* What the exercise asks *
According to the judgment excerpt on inaccurate particulars, which dictionary is cited for the definition of the word "inaccurate"?

* Selected excerpt *
#####
9. We are not concerned in the present case with the mens rea. However, we have to only see as to whether in this case, as a matter of fact, the assessee has given inaccurate particulars. In Webster’s Dictionary, the word “inaccurate” has been defined as:-
“not accurate, not exact or correct; not according to truth; erroneous; as an inaccurate statement, copy or transcript”.
We have already seen the meaning of the word “particulars” in the earlier part of this judgment. Reading the words in conjunction, they must mean the details supplied in the Return, which are not accurate, not exact or correct, not according to truth or erroneous. We must hasten to add here that in this case, there is no finding that any details supplied by the assessee in its Return were found to be incorrect or erroneous or false. Such not being the case, there would be no question of inviting the penalty under Section 271(1)(c) of the Act. A mere making of the claim, which is not sustainable in law, by itself, will not amount to furnishing inaccurate particulars regarding the income of the assessee. Such claim made in the Return cannot amount to the inaccurate particulars.
10. It was tried to be suggested that Section 14A of the Act specifically excluded the deductions in respect of the expenditure incurred by the assessee in relation to income which does not form part of the total income under the Act. It was further pointed out that the dividends from the shares did not form the part of the total income. It was, therefore, reiterated before us that the Assessing Officer had correctly reached the conclusion that since the assessee had claimed excessive deductions knowing that they are incorrect; it amounted to concealment of income. It was tried to be argued that the falsehood in accounts can take either of the two forms; (i) an item of receipt may be suppressed fraudulently; (ii) an item of expenditure may be falsely (or in an exaggerated amount) claimed, and both types attempt to reduce the taxable income and, therefore, both types amount to concealment of particulars of one’s income as well as furnishing of inaccurate particulars of income.
#####
* Supplied material *
Computed values

Calculations on the (101) surface plane of Cr-Re compound Cr4Re (space group I4/m) with r2SCAN meta-GGA yield an E_surf of 3.0 J m⁻².

With r2SCAN+rVV10, we obtain for CuHg2AlSe4 (space group I-4) a bulk modulus of 63 GPa.

Calculations on S2 Sb5 Se5 (space group C2/m) with r2SCAN meta-GGA yield a mass density of 5.24 g/cm³, an energy relative to the most stable decomposition products of 89 meV per atom, a cohesive energy per atom of 2.79 eV per atom and a Fermi-level density of states of 0.17 per eV per atom.

Calculations on AgMg2InSe4 (space group Cm) with r2SCAN meta-GGA yield a calculated Eg of 0.6 eV.

Calculations on the thallium silver vanadium fluoride TlAg11V12F72 (space group C2/m) with r2SCAN meta-GGA yield a mass density of 4.07 g/cm³, an energy relative to the most stable decomposition products of 12 meV per atom and a cohesive energy per atom of 4.16 eV per atom.

Calculations on the (110) surface of Ga2GeI8 (space group C2/m) with r2SCAN+rVV10 yield an E_surf of 0.1 J m⁻².

Calculations on ordered GaTe0.5S2.5 (space group P1) with r2SCAN+rVV10, without spin-orbit coupling, over all directions yield an effective mass of electrons of 0.80 m_0.

Calculations on Sm3TmO6 (space group R-3) with r2SCAN+rVV10 (remark: 4f moments left out) yield a net spin moment of 0.0 μ_B/atom.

crystal	symmetry	case	method	remark	result	measured
HfTiN2	P-6m2	-	DFT (LDA)	-	average volume per atom 10.1 Å³/atom	-
monoclinic ordered Sn0.5Ge0.5S2	#10	two-dimensional crystal, number of layers: 1	r²SCAN+D3(BJ)	-	EA 5.58 eV	-
trigonal Ge2S5Sc2	#164	two-dimensional crystal, 2L	DFT-HSE06	-	EA 4.80 eV	-
orthorhombic ordered W0.4Mo0.6(010) slab	#69	6.7 Å thick	DFT-PBEsol	-	average nearest-neighbour interatomic distance 2.655 angstrom; separation of the film's two opposite outermost atomic planes 4.306 angstrom; shortest nearest-neighbor distance 2.644 angstrom	-
orthorhombic CoMnSi(001) slab	#62	10.2 Å thick	DFT-PBE	-	D(E) averaged from about 0.2 eV below to about 0.2 eV above E_F 0.773 states/eV per atom; degree of spin polarisation around E_F -44.44 %; maximum local spin moment 3.657 μ_B	-
rhombohedral S3SbTl3	#160	P substituting for S, site fraction 1/12	r²SCAN+rVV10	doubtful: it includes the strain energy of another functional's geometry	substitution energy 2.28 eV	-
tetragonal Co2HfSi2(100) slab	#139	7.4 Å thick	DFT-PBE	-	electron work function 4.57 eV	-
orthorhombic Cd2S2SeZn	#44	-	DFT-PBEsol	-	ΔE_f -0.65 eV/atom	-
tetragonal yttrium tantalate	#119	-	DFT-HSE06	-	calculated energy band gap 3.93 eV	YTaO4 (phase not stated): optical gap = 5.2 eV (luminescence excitation spectrum)
Th2S3-type titanium(III) oxide(001) slab	-	16.4 Å thick	AM05	doubtful: it includes the strain energy of another functional's geometry	E_surf 2.04 J/m^2	-
tetragonal Fe2GaPrSb(100) slab	#107	6.1 Å thick	DFT (LDA)	doubtful	electron work function 4.01 eV	-
orthorhombic CrSe4Ta	#31	two-dimensional crystal, 2L	rev-vdW-DF2	-	D(E) averaged from about 0.2 eV below to about 0.2 eV above E_F 0.380 states/eV per atom; degree of spin polarisation around E_F 14.47 %; maximum local spin moment 2.592 μ_B	-
triclinic Hf2S6Sn	#2	-	vdW-DF-cx	-	average volume per atom 22.0 Å³/atom	-
orthorhombic ordered Ge0.5Si0.5O2(100) slab	#31	4.1 Å thick	PBE+D3(BJ)	doubtful: it includes the strain energy of another functional's geometry	E_surf 2.48 J/m^2	-
rhombohedral F2I2KY	#160	-	DFT (LDA)	-	calculated E_g (direct) 0.555 eV	-
trigonal Cd2Cl6Mg	#162	-	PBE+D3(BJ)	-	crystal density 3.529 g/cm3; average nearest-neighbour interatomic distance 2.551 angstrom; cell parameter a 6.542 angstrom; c lattice constant 5.863 angstrom; average distance d_avg from Mg to the 6 nearest atoms 2.523 angstrom; average distance d_avg from Cd to the 6 nearest atoms 2.646 angstrom	-
α-quartz silica(0001) slab	#154	9.1 Å thick	r²SCAN0+D4	-	calculated energy band gap 6.61 eV	bulk SiO2 (hexagonal, P3121): band gap = 8.9 eV (direct)
hexagonal GaInSeTe	#187	Sn substituting for Ga, -0.5% biaxial strain in the (0001) plane (indexed on the ordered cell), 1 in 8	PBE+D3(BJ)	-	substitution energy 0.98 eV	-
trigonal AlBN2(11-20) slab	#156	4.3 Å thick	PBE+D4	-	EA 3.05 eV	-
monoclinic ordered Sb2Se0.5Te2.5	#10	two-dimensional crystal, 2L	PBE+D3(BJ)	doubtful	cleaving energy 0.44 J/m^2	-
MgO	F-43m	(110) surface, 9.6 Å film	HSE06@PBE	-	calculated energy band gap 4.61 eV	bulk MgO (NaCl type, Fm-3m): band gap = 8.0 eV
trigonal CoFe3NiPt	#156	neutral Co antisite on the Fe site (next to 3 Co, 6 Fe, 3 Ni and 2 Pt), periodic cell with 36 atoms	DFT (LDA)	-	average outward breathing displacement of the defect's nearest neighbours -0.002 angstrom; maximum host-atom displacement 0.015 angstrom	-
monoclinic CoLi2O4Ti	#12	-	CHGNet 0.3.0 (machine-learned potential)	-	average volume per atom 9.4 Å³/atom	-
millerite (nickel(II) sulfide)	#160	neutral Ni antisite on the S site, periodic cell with 30 atoms	DFT-r2SCAN	-	D(E) averaged from about 0.4 eV below to about 0.4 eV above E_F 0.542 states/eV per atom	-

orthorhombic TiNb₂Si₆ [C222, no. 21] / DFT-PBEsol / mean atomic volume: 14 Å³/atom
monoclinic InGaAl₄N₆ [Cm, no. 8], uniaxial strain ε = -2.25% along [010] / HSE06@PBE / theoretical min. direct gap: 3.551 eV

DFT results

According to BEEF-vdW on rev-vdW-DF2 geometries, an ordered monolayer of the thiol C11H25NS (R-SH → RS* + ½ H2, R = 11-aminoundecyl) on clean copper (111) surface (molecular coverage 3.64 nm⁻², 1 per periodic cell) (remark: this kind of calculation missed its lab check; without the metal adatoms that real thiolates bind; such changes were mostly too negative) has a change in work function on coating of -0.21 eV.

Computed values

Au-Ga compound Au<sub>2</sub>Ga<sub>5</sub>, slab model of the (001) surface, about 10 Å thick (on the ordered crystal's own axes), with Ag for the outermost Au by LDA => mean density of states in a window of roughly ±0.2 eV centred on E<sub>F</sub> 0.351 states/eV per atom
Zr3Ga5 in Cmcm, (100) surface, 8.8 Å film by HSE06 => mean density of states in a window of roughly ±0.2 eV centred on E<sub>F</sub> 0.384 states/eV per atom
scandium(I) chloride in R-3m by LDA (VWN) => mean density of states in a window of roughly ±0.2 eV centred on E<sub>F</sub> 1.815 states/eV per atom, mean magnitude of the group velocity on the Fermi surface 0.909 10⁵ m/s
Mn-Fe-Ni compound MnFe<sub>2</sub>Ni in P3m1, (11-20) surface, 4.9 Å film by HSE12s => mean density of states in a window of roughly ±0.2 eV centred on E<sub>F</sub> 0.259 states/eV per atom, electron spin polarization in an energy window around E<sub>F</sub> 15.79 %, largest on-site spin moment 4.498 μ_B
NiCuSb<sub>2</sub> (nickel copper antimonide) in P-3m1, (10-10) surface, 7.0 Å film by r²SCAN => mean density of states in a window of roughly ±0.2 eV centred on E<sub>F</sub> 0.543 states/eV per atom
Ir-Co-Al compound IrCo<sub>5</sub>Al<sub>6</sub> in Cmmm, (010) surface, 12.1 Å film by r²SCAN => mean density of states in a window of roughly ±0.2 eV centred on E<sub>F</sub> 0.449 states/eV per atom
MgRuAs (magnesium ruthenium arsenide) in P-62m, (10-10) surface, 5.8 Å film by LDA => mean density of states in a window of roughly ±0.2 eV centred on E<sub>F</sub> 0.829 states/eV per atom
Ti4MnRh3 in P4/mmm, (110) surface, 10.5 Å film by PBEsol => mean density of states in a window of roughly ±0.2 eV centred on E<sub>F</sub> 0.970 states/eV per atom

Calculated properties

Compound & Space group & Method & Remark & Result & experiment \\
\hline
tetragonal HfZrPd$_{2}$Cu$_{2}$Al$_{2}$ & P$\bar{4}$m2, no. 115 & r2SCAN & metallic, and in good metals electrons carry most of the heat & electronic thermal conductivity from the Wiedemann–Franz law at room temperature 20 W/(m·K); K/G 3.93; compressional wave velocity 4.86 km s⁻¹; sound velocity v$_{T}$ (shear mode) 2.12 km s⁻¹; Debye sound velocity v$_{D}$ 2.39 km s⁻¹; Debye temperature T$_{D}$ 284 K; κ$_{ph}$,min 0.81 W/(m·K) & - \\
orthorhombic CuF$_{2}$ & Pbcn, no. 60 & r2SCAN+U & - & highest spin moment in any atom-centred sphere 0.80 μ_B; E(best non-AM order) − E(best AM order) -1.9 meV per magnetic atom & CuF2 (P21/c): ordered moment 0.75 μB (for Cu, at 1.9 K, by neutron diffraction, on a powder) \\
rhombohedral Au$_{2}$GeTe & R$\bar{3}$m, no. 166 & r2SCAN & - & DOS(E$_{F}$) 0.45 per eV per atom & - \\
tetragonal HfCrIr$_{2}$ & P4/mmm, no. 123 & r2SCAN & - & calculated band gap in the presence of spin-orbit coupling 0.00 eV & - \\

Computed values

Formula; Case; Functional; Remark; ΔE_B(Ga 1s, initial state) with respect to the pristine-film Ga average [eV]; Defect-induced initial-state shift in the Ga 1s binding energy of the same atom [eV]
amorphous InGaZnO4 of low density (5.24 g/cm³); "Ga atom (bonded to 4 O; 3.75 Å from the defect) at interstitial H (charge -1; as H on metal; nearest metals In at 1.9 Å, In at 2.1 Å, Ga at 3.1 Å, Ga at 3.1 Å and Zn at 3.4 Å)"; r2SCAN; "not checked against measurements; a learned potential made the glass; usually not the lowest form at this charge; without the cell's charged background, about 0.2 eV higher per unit of positive charge; with the core hole its sign may differ"; 0.23; 0.06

DFT results

orthorhombic CrHPO3·2H2O (P212121, no. 19); r2SCAN+U and HSE06; highest polar longitudinal optical phonon frequency 3643 1/cm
Within one-shot HSE06 on r2SCAN+rVV10 orbitals and geometries, a vacuum-separated Hf0.5Zr0.5O2 (010) slab containing 6 cation layers and constructed from the monoclinic structure (space group P21/c) (alternating Hf/Zr layers, coverage of 2 NH3 per 27 Å² surface cell on each side) (remark: not checked against measurements; sensitive to the arrangement of H; the k-mesh can miss a band edge) is found to have an electron affinity (E_vac − bulk E_C), higher-E_vac face of 0.09 eV and an electron affinity χ of the lower-E_vac face, referenced to the bulk conduction band minimum of 0.01 eV.

Within one-shot HSE06 on r2SCAN+rVV10 orbitals and geometries, a vacuum-separated HfO2 (001) slab containing 6 cation layers and constructed from the monoclinic structure (space group P21/c) (surface loading of 4 H2O for every 26 Å² of each face) (remark: not checked against measurements; some molecules are loosely bound and turn easily; sensitive to the arrangement of H; the k-mesh can miss a band edge) is found to have an electron affinity (EA) based on the bulk conduction band edge, averaged over the top and bottom surfaces of 1.71 eV.

an unsupported (112) nanosheet comprising 8 cationic layers of t-ZrO2 (P42/nmc) (indexing cell 3.6 Å × 3.6 Å × 5.2 Å, H2O uptake of 3 per 37 Å² per side) was studied in one-shot HSE06 on r2SCAN+rVV10 orbitals and geometries (remark: not checked against measurements; it may have no barrier to the lower form; some molecules are loosely bound and turn easily; sensitive to the arrangement of H; only metastable; the k-mesh can miss a band edge), where its electron affinity (EA) based on the bulk conduction band edge, averaged over the top and bottom surfaces equals 2.16 eV.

DFT results

According to GGA-PBEsol, AgCoLa2 (P2_1/m) has an atomic volume of 24 Å³/atom.
According to r²SCAN, VIr4Si5 (P3m1) has an atomic volume of 15 Å³/atom.
At the GGA-PBEsol level, Co2Mn13 (C2/m) (5 GPa) (remark: doubtful) shows an atomic volume of 10 Å³/atom.
According to r²SCAN, Mn2P (P6_3/mmc) has an atomic volume of 11 Å³/atom. In experiments on Mn2P (P-62m), the volume is 12.26 Å³/atom (diffraction).
At the GGA-PBEsol level, ordered In0.4Ga0.6P0.8As0.2 (Cm) (6 GPa) shows an atomic volume of 21 Å³/atom.
At the vdW-DF-C09 level, PbAg7 (Fm-3m) shows an atomic volume of 18 Å³/atom.
At the SevenNet-l3i5 (machine-learned potential) level, GaNi2Co (P4/mmm) shows an atomic volume of 11 Å³/atom.
According to HSE, Dy2La2Ge2O (I4/mmm) has an atomic volume of 25 Å³/atom.
At the GAM level, Cu3Au5 (P4/mmm) (remark: doubtful: it relaxed to a cell whose proportions differ from the given one's by over 8%) shows an atomic volume of 17 Å³/atom.
At the r²SCAN level, ZrLiCsF6 (P312) shows an atomic volume of 18 Å³/atom.
At the SevenNet-l3i5 (machine-learned potential) level, corundum-type Ta2Mg4O9 ((11-20) plane strained biaxially by -2%) shows an atomic volume of 11 Å³/atom. When unstrained Ta2Mg4O9 (P-3c1) is measured, the volume is 10.82 Å³/atom (diffraction).
At the GGA-PBEsol level, Ti4Si2CN (P-3m1) shows an atomic volume of 12 Å³/atom.
At the r2SCAN+D3(BJ) level, Bi3Ca7O2 (I4/mmm) shows an atomic volume of 25 Å³/atom.
According to SCAN+rVV10, AlB4NP4 (R3m) has an atomic volume of 12 Å³/atom.
At the HSE level, A15 SnTa3 shows an atomic volume of 19 Å³/atom. When SnTa3 (Pm-3n) is measured, the volume is 18.36 Å³/atom (diffraction).
According to GGA-PBEsol, Mg4GeTeSe4 (I4/m) has an atomic volume of 22 Å³/atom.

Calculations on Ba4Sn2As5 (space group P2/m) with DFT-r2SCAN yield a volume of 31.9 Å³/atom.
With DFT-PBEsol, we obtain for ordered Mg0.25Zn0.75S0.5Se0.5 (space group Pmm2) a volume of 21.6 Å³/atom.
With DFT-PBEsol, we obtain for Ni3HfSi4 (space group Pm) (-3% (010) biaxial strain) a density of states within about 0.2 eV of the Fermi level of 0.425 states/eV per atom, an energy relative to the unstrained cell of 20.49 meV/atom and a mean in-plane stress, positive in tension of -8.121 GPa.
Calculations on Te (space group P3_121) (+1.8% [11-20]/[1-100] shear strain) with PBEsol+D3 yield an energy relative to the unstrained cell of 1.100 meV/atom and a shear stress of 0.596 GPa.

Crystal & Space group & System & Theory & Voigt–Reuss–Hill shear modulus [GPa] & Hill Young's modulus E$_H$ [GPa] & Poisson's ratio (Voigt–Reuss–Hill average) & Longitudinal sound speed in the polycrystalline material [km/s] & Polycrystalline transverse sound velocity [km/s] & θ$_D$ from the mean sound velocity [K] \\
\hline
intermetallic LaZr$_2$Pb & Cmcm & on the lattice of LaZr2Sn & MACE-MPA-0 (machine-learned potential) & 21.26 & 57.71 & 0.357 & 3.490 & 1.644 & 181.6 \\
compound & symmetry & system & functional & remark & strain energy E$_s$ [meV per atom] & mean in-plane stress σ$_∥$ (positive = tensile) [GPa] \\
\hline
As$_2$NbSn$_2$Ti & #99 & +1.5% biaxial strain in the (001) plane & PET-MAD-S 1.6 (machine-learned potential) & - & 7.653 & 3.943 \\
ordered In$_{0.75}$Ga$_{0.25}$P$_{0.25}$As$_{0.75}$ & #156 & +0.75% biaxial strain in the (0001) plane & DFT-r2SCAN & - & 1.202 & 1.002 \\
As$_7$B$_3$Ga$_4$ & #160 & +2% biaxial strain in the (0001) plane & PET-OMAD-S+D3(BJ) (machine-learned potential) & - & 7.752 & 3.361 \\
AlNi & #12 & -1.5% biaxial strain in the (001) plane & MEAM (force field) & doubtful: it relaxed to a cell whose proportions differ from the given one's by over 8% & 5.120 & -4.304 \\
#####
* Answer for the task *
Webster's Dictionary